## EXERCISE DESCRIPTION
Below are some entries. Copy each line that holds the string "tantalum".

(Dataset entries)
■ ■ ■

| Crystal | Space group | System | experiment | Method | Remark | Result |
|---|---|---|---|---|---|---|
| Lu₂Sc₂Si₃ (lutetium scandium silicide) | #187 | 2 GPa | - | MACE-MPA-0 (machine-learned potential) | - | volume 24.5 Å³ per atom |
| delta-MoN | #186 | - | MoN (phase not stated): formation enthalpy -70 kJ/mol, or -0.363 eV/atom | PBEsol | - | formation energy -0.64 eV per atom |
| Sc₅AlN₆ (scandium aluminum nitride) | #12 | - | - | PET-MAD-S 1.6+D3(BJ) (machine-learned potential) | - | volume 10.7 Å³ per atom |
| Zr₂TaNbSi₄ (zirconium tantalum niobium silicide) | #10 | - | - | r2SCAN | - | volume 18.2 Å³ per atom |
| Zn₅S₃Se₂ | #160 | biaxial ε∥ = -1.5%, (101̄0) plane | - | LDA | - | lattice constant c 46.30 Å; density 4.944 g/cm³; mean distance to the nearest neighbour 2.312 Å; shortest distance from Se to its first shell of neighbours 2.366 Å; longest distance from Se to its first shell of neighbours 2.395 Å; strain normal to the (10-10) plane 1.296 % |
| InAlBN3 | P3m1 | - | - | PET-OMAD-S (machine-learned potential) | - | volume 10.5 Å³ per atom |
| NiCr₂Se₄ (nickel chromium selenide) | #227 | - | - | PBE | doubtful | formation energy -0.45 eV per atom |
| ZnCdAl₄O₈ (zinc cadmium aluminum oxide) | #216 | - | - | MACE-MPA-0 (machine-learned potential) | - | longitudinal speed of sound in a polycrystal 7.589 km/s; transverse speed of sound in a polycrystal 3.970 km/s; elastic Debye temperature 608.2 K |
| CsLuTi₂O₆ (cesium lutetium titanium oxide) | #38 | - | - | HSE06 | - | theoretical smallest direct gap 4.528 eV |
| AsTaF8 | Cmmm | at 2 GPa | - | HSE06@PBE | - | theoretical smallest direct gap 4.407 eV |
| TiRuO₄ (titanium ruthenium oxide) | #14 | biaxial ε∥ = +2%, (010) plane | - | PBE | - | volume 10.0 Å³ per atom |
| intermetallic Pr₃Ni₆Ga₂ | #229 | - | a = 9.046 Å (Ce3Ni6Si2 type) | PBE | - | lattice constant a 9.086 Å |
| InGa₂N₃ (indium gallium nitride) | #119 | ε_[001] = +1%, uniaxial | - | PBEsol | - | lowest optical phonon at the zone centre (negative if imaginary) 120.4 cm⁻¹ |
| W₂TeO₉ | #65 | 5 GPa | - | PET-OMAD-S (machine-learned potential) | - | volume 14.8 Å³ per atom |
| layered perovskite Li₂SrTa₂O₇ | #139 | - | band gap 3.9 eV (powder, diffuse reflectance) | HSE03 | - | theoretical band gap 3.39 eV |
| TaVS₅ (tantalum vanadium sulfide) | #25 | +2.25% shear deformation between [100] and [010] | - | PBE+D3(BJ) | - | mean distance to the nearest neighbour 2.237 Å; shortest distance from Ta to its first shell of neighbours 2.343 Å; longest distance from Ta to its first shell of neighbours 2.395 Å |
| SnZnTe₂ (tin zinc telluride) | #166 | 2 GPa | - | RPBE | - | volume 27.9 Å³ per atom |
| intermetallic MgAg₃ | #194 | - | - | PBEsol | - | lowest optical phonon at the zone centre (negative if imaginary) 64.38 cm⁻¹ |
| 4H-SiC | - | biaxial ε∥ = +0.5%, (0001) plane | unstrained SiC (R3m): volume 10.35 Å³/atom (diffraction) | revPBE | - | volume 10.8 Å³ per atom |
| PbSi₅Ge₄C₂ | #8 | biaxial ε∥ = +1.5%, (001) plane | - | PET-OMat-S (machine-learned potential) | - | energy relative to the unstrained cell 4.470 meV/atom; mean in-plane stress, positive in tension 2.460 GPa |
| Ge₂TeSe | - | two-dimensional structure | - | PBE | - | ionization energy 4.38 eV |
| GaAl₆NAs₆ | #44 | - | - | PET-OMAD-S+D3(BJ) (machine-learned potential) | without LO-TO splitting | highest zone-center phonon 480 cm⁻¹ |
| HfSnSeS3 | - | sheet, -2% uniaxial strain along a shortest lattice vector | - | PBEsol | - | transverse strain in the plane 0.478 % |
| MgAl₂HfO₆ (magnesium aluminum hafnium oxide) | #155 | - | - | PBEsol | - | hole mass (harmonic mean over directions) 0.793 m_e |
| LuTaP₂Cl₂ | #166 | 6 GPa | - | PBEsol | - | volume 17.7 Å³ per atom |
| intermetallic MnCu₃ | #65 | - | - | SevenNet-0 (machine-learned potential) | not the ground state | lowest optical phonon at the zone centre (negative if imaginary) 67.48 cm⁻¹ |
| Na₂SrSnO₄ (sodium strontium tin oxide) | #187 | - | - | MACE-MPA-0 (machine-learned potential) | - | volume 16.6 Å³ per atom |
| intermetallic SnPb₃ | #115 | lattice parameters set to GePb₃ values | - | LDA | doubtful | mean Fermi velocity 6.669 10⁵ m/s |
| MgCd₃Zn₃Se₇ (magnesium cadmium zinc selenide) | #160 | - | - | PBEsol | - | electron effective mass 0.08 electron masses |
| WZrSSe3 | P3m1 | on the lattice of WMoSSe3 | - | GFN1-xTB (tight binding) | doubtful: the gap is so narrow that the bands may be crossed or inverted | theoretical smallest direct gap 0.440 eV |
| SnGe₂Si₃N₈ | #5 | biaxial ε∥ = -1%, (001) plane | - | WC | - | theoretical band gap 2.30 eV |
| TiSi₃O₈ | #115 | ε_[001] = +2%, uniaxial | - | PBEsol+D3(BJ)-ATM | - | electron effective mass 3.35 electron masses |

■ ■ ■

## EXPECTED ANSWER
| Zr₂TaNbSi₄ (zirconium tantalum niobium silicide) | #10 | - | - | r2SCAN | - | volume 18.2 Å³ per atom |
| TaVS₅ (tantalum vanadium sulfide) | #25 | +2.25% shear deformation between [100] and [010] | - | PBE+D3(BJ) | - | mean distance to the nearest neighbour 2.237 Å; shortest distance from Ta to its first shell of neighbours 2.343 Å; longest distance from Ta to its first shell of neighbours 2.395 Å |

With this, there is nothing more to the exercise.